Christy was so convicted by the term “idolatry” that she was very desirous of repenting. She explained to her friend that she had to separate from her, and yet, she also felt anxious about it. (I think each of us can identify with that anxiousness when we are saying no to our idol.) One week her counselor had Christy put her hand on her heart, then she came behind her and placed her hand on top of Christy’s, pressing firmly. She said, “The next time you are anxious over this situation, press on your heart and know that the Lord is with you.” When we get anxious, we often think we are abandoned, but we never are. Jesus promises He would never leave us or forsake us, but that is a truth we must speak to our souls.
Christy also breathed the truth to her soul through study. Some of the most helpful books and studies she did were:
Jan Silvious’s “Please Don’t Say You Need Me” confirmed to Christy that she indeed, had a problem with relational idolatry.
Beth Moore’s study “Breaking Free” was helpful. (Beth had a diagram that showed how we put ourselves in a cell of what we think is true, when God has so much more for us.)
Henry Nouwen’s book, “The Inner Voice of Love,” helped her. Nouwen also had to separate himself from a friend, and needed to hear God’s voice of love. She remembers Nouwen saying something like: “If there is a person in your life who is able to make or break your day based on what they say or don’t say, then that person has too much control.”
Christy separated from her friend, studied, and became more dependent on the Lord. Today she has healthy friendships. So often when we are set free of our idol, when that idol was actually intended by God to be a good thing (such as friendship, food, or family) then that can return to being what God intended: good and beautiful and satisfying. When Christy and I were traveling together she got a call from the friend she had separated so long ago — she was going to be in town — and I could tell, as I listened to Christy, how healthy that friendship had become.
1. What are some of the key points you see in Christy’s story that could be helpful to us in our study of being set free from idolatry?
2. How do you personally relate to this?
3. What questions might you have for Christy?
4. It is the start of a new week in Lent. Renew your vision by setting a goal — something to stop doing, and something to start doing. What is your plan?
5. In Isaiah 2:22 — what reason are we given not to put our trust in man?
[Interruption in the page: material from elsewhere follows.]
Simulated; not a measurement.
{"formula": "Ba3Pt7Ag2", "space_group": "R-3m", "property": "orbital make-up of the electronic states", "method": {"name": "r²SCAN, with Löwdin's projections of the states", "program": "our DFT code", "known_error": "In our tests on 61 crystals, our DFT code and VASP agreed within 0.05 eV on a centre and 1 point on a share nine times in ten, but another choice of orbitals often changes a share by 10 to 60% of itself, and typically moves a centre by 0.1 eV, or by 0.3 for an early metal's d and 0.7 for a metal's p."}, "notes": ["Our DFT code projects the states on free atoms' orbitals, made orthogonal by Löwdin's method, and our own script averages over energy, so counts and shares are approximate.", "A shell's centre is the mean energy of the middle 80% of its filled states, over all its element's atoms, and its marks are the means around their 10% and 90% points. Its count includes its share of the bonds, so a formally empty shell has one too.", "Energies are from the Fermi level, and states are counted down to −12 eV, or −17 for Ba 5p. A shell may have gaps between its marks, so its centre is a mean and needn't be a level. Weight in a distant band can pull a mark far out, and the centre too.", "Densities of states are of both spins, and are converged to about 5%, except beside narrow peaks and in dips. Those at the Fermi level are averaged over about 0.1 eV, so beside a steep edge they take in its tail.", "The rest of the states lies in shells that aren't named, such as most elements' outer s, or in no orbital, as between the atoms. Most metals' empty p shells aren't projected on, so their neighbours' counts and shares take in part of that weight.", "The empty d shell of Ba is projected on for the shares, and not for the counts.", "The d shell of Ba is wide enough to take in part of the neighbours' states, so its weight at the Fermi level can be too high.", "These states are calculated without spin–orbit coupling, which would split Ba 5p and Pt 5d."], "structure": {"cell": {"a": 5.619, "c": 27.349}, "sites": [["Ba", "3a", 0, 0, 0], ["Ba", "6c", 0, 0, 0.1402], ["Pt", "3b", 0, 0, 0.5], ["Pt", "18h", 0.1661, 0.8339, 0.2502], ["Ag", "6c", 0, 0, 0.3329]], "relaxed_in": "r²SCAN", "starting_structure": "a calculated one from the Alexandria database"}, "values": {"filled_shells": {"Ba 5p": {"electrons_per_atom": 6.0, "centre_eV": -13.39, "lower_mark_eV": -13.9, "upper_mark_eV": -11.8}, "Pt 5d": {"electrons_per_atom": 9.2, "centre_eV": -2.8, "lower_mark_eV": -4.8, "upper_mark_eV": -1.2}, "Ag 4d": {"electrons_per_atom": 9.8, "centre_eV": -4.86, "lower_mark_eV": -5.8, "upper_mark_eV": -2.9}}, "states_at_the_fermi_level_per_eV_per_atom": 0.4, "mean_states_per_eV_per_atom_in_ranges_from_the_fermi_level": {"−1.5 to 0 eV": 0.69, "−0.3 to 0 eV": 0.46, "0 to 0.3 eV": 0.35, "0 to 1.5 eV": 0.38}, "shares_at_the_fermi_level_percent": {"Pt 5d": 65, "Ba 5d": 10, "Ag 4d": 2, "the rest": 23}, "states_at_the_fermi_level_per_eV_per_atom_of_its_element": {"Ba 5d": 0.16, "Pt 5d": 0.44, "Ag 4d": 0.052}}, "ground_state": {"method": "r²SCAN", "program": "our DFT code", "energy_above_hull_meV_per_atom": 0, "magnetic_order": "none"}, "notes_on_the_results": {"notes": ["Within 1.5 eV of the Fermi level the density of states, per eV and atom and averaged over about 0.1 eV, is highest (1.49) at −1.40 eV. Within 1.5 eV of the Fermi level it is lowest (0.30) at +0.30 eV."]}, "run_times": {"this_property": ["Our DFT code, r²SCAN single point with density of states, 2 runs (12 atoms, 8×8×8 k-mesh, 14×14×14 k-mesh for the density of states): 45 to 47 s each on 16 vCPUs (AMD EPYC).", "Of these, the runs added for the analysis of the shells (methods run: r²SCAN) used 12 vCPU-minutes.", "Of these, the runs added for the analysis of the Fermi level (methods run: r²SCAN) used 13 vCPU-minutes.", "A calculation may also rest on runs that weren't added for it."]}}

6. Romans 1 shows us how relational idolatry can actually be the first step on the slippery slope to homosexuality. This didn’t happen for Christy, but it does happen for many — especially because of the success of the gay agenda.
A. According to Romans 1:18, what is the first step in vulnerability towards idolatry?
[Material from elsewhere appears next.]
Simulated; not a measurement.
{"formula": "C4H5N2O3P", "space_group": "P2_1/c", "property": "effective masses", "method": {"name": "r²SCAN+rVV10 without spin–orbit coupling or phonons, as the bare bands' conductivity masses, averaged over each edge's carriers at 300 K", "program": "The DFT code and BoltzTraP2 26.3.1"}, "notes": ["A carrier's mass is the harmonic mean over directions.", "The distance to the next band is the least at one k-point, among the states within 0.1 eV of the edge.", "Values are capped at 50 mₑ. A heavier mass is only rough, and the interpolation's noise can make it far too light.", "The remaining notes are on the crystal's structure and ground state.", "In a crystal of molecules, the gap in r²SCAN+rVV10 was typically 35 to 45% narrower than by G₀W₀ in our tests."], "caution": "Some of these results are doubtful; see the notes after them.", "structure": {"cell": {"a": 7.648, "b": 11.237, "c": 7.143, "beta": 90.06}, "sites": [["C", "4e", -0.0028, 0.1884, 0.2844], ["C", "4e", 0.0493, 0.6927, 0.7359], ["C", "4e", 0.2264, 0.1353, 0.846], ["C", "4e", 0.2731, 0.2459, 0.3727], ["H", "4e", 0.0928, 0.6157, 0.241], ["H", "4e", 0.2123, 0.037, 0.3903], ["H", "4e", 0.3207, 0.0649, 0.8692], ["H", "4e", 0.3545, 0.6515, 0.5038], ["H", "4e", 0.4024, 0.2203, 0.4201], ["P", "4e", 0.271, 0.6482, 0.7933], ["O", "4e", 0.2602, 0.5471, 0.9382], ["O", "4e", 0.3443, 0.591, 0.6101], ["O", "4e", 0.3716, 0.7459, 0.3578], ["N", "4e", 0.0656, 0.1045, 0.7947], ["N", "4e", 0.1582, 0.1591, 0.3416]], "relaxed_in": "r²SCAN+rVV10", "starting_structure": "a measured one from the Crystallography Open Database"}, "values": {"electron_mass_mₑ": 3.6, "electron_masses_by_direction_mₑ": {"at 23° from c": 2.5, "at 23° from the normal to the bc plane": 3.5, "along b": 6.7}, "electron_density_of_states_mass_mₑ": 3.3, "effective_density_of_conduction_states_at_300_K_per_cm3": 1.5e+20, "conduction_bottom_at": "Γ", "distance_to_the_next_conduction_band_eV": 0.0, "hole_mass_mₑ": 4.3, "hole_masses_by_direction_mₑ": {"along b": 1.8, "at 30° from the normal to the bc plane": 8.1, "at 30° from c": "over 50"}, "hole_density_of_states_mass_mₑ": 6.9, "effective_density_of_valence_states_at_300_K_per_cm3": 4.6e+20, "valence_top_at": "Γ", "distance_to_the_next_valence_band_eV": 0.0}, "ground_state": {"method": "r²SCAN+rVV10", "program": "dft", "energy_above_hull_meV_per_atom": 256, "magnetic_order": "none"}, "notes_on_the_results": {"notes": ["Holes, whose edge lies at Γ: 1.78 mₑ along b, 8.10 at 30° from the normal to the bc plane and 50 at 30° from c, with a harmonic mean of 4.25. Their density-of-states mass, with all bands and valleys, is 6.92 mₑ. At the edge's own wavevector, the next band lies 0.16 eV lower. Among the states within 0.1 eV of the edge, that vertical distance falls to zero.", "The remaining notes are on the crystal's structure and ground state.", "Its volume ends 6% smaller than in the measured structure from which it began. The calculation leaves out thermal and zero-point expansion."], "on_the_method": {"known_error": "We have no test on crystals of molecules or on bands as narrow as its electrons' and holes', whose masses depend strongly on the functional, and whose real carriers often hop as small polarons."}}, "run_times": {"this_property": ["r²SCAN+rVV10 single point with band energies, 7 runs (60 atoms, 18 k-points): from 24 s (bands at 1 k-point) to 3.1 min (bands at 320 k-points) on 16 vCPUs, summing to 10 min.", "BoltzTraP2, band interpolation and Boltzmann transport (60 atoms, 8 bands, 513 irreducible k-points): 13 s on 4 vCPUs (AMD EPYC).", "Together these used 2.7 vCPU-hours."]}}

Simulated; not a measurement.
{"formula": "Y2FeRuSi2", "space_group": "P-4m2", "property": "plasma frequency and Fermi velocity", "method": {"name": "r²SCAN", "program": "The DFT code and BoltzTraP2 26.3.1", "known_error": "In our tests on 28 metals, its plasma frequencies missed the measured ones by 13% in the median and were mostly too high, most of all in the magnets Fe and FeSn, at 1.7 and 2.6 times the measured."}, "notes": ["BoltzTraP2 interpolated the bands from 413 irreducible k-points. The sums over the Fermi surface are at 300 K, without spin–orbit coupling, averaged over magnetic domains. The plasma frequency is Drude's, unscreened. All electrons are taken to have one mean free path λ, which isn't calculated. Correlations that make electrons heavier are left out.", "These are the figures of the magnetic order that is given, and can change much with that order.", "The remaining notes are on the crystal's structure and ground state.", "r²SCAN puts the magnetic metals Cr, Fe and Co too low in energy beside many of their compounds, so one that has been made can seem unstable, most of all where that element is among its competing phases.", "r²SCAN can give a metal moments that are too large, or that the real one lacks, and can choose the wrong order."], "caution": "The crystal's structure or ground state is in some doubt; see the notes after the results.", "values": {"plasma_frequency_eV": 1.89, "rms_fermi_velocity_1e5_m_per_s": 2.35, "resistivity_times_mean_free_path_1e-16_ohm_m2": 35.4, "lowest_plasma_frequency_eV": 1.83, "highest_plasma_frequency_eV": 2.01, "resistivity_times_mean_free_path_along_best_axis_1e-16_ohm_m2": 35.2, "resistivity_times_mean_free_path_along_worst_axis_1e-16_ohm_m2": 35.5, "spin_polarisation_of_current_percent": 26}, "structure": {"cell": {"a": 3.965, "c": 7.079}, "sites": [["Y", "2g", 0, 0.5, 0.3324], ["Fe", "1a", 0, 0, 0], ["Ru", "1b", 0.5, 0.5, 0], ["Si", "2g", 0, 0.5, 0.7984]], "relaxed_in": "r²SCAN", "starting_structure": "a calculated one from the Open Quantum Materials Database"}, "ground_state": {"method": "r²SCAN", "program": "dft", "energy_above_hull_meV_per_atom": 72, "magnetic_order": "ferrimagnetic"}, "notes_on_the_results": {"notes": ["The plasma frequency is 1.83 eV in the ab plane and 2.01 along c, with a root mean square of 1.89.", "The resistivity times λ is 35.5 × 10⁻¹⁶ Ω m² in the ab plane and 35.2 along c, with a harmonic mean of 35.4.", "The mean plasma frequency is 1.50 eV for the majority spin and 1.15 eV for the minority spin, which add in squares. In these sums the two spins have 0.25 and 0.21 states per eV and atom, with root-mean-square velocities of 2.52 and 2.12 × 10⁵ m/s. With one relaxation time, the current's spin polarisation is 26%, in favour of the majority spin.", "The remaining notes are on the crystal's structure and ground state.", "In its magnetic order, a distortion shifts atoms by up to 0.04 Å, which is averaged out in the structure that is given."]}, "run_times": {"this_property": ["r²SCAN single point with band energies, 5 runs (12 atoms, 400 k-points, spin-polarised): from 53 s (bands at 70 k-points) to 1.7 min (bands at 320 k-points) on 16 vCPUs (AMD EPYC), summing to 6.1 min.", "BoltzTraP2, band interpolation and Boltzmann transport, 3 runs (12 atoms, 18 bands): from 5 s (413 irreducible k-points) to 6 s (175 irreducible k-points) on 4 vCPUs (AMD EPYC), summing to 17 s.", "Together these used 98 vCPU-minutes."]}}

B. Why is everyone responsible to God for worshiping Him according to Romans 1:19-20?
C. What two things did the unrighteous fail to do and what was the result, according to this key verse in Romans 1:21?
D. Because the above is so key — I’d like us to make a daily practice (hourly, actually) of giving thanks. Could you regularly record what you see throughout the day — from a baby’s smile to the crocus pushing through the snow? Could you also intentionally find ways to honor Him — from giving Him time, singing praise to Him, or reverencing Him in your heart? (I’ll keep looking for these in your postings!)
7. Trace the downward spiral that relational idolatry can lead to through these verses:
A. Romans 1:21
B. Romans 1:22-23
C. Romans 1:24-25
D. Romans 1:26-27
E. Romans 1:28-31
F. Romans 1:32
8. Please don’t limit relational idolatry to friendship. We can cling too tightly to husbands, children. What would be some red flags that this is happening?
9. Remembering the growth cycle of repentance and faith, how did Christy break free? How does her story help you?
10. Did you see any progress with your goal?
11. What is your take-a-way this week?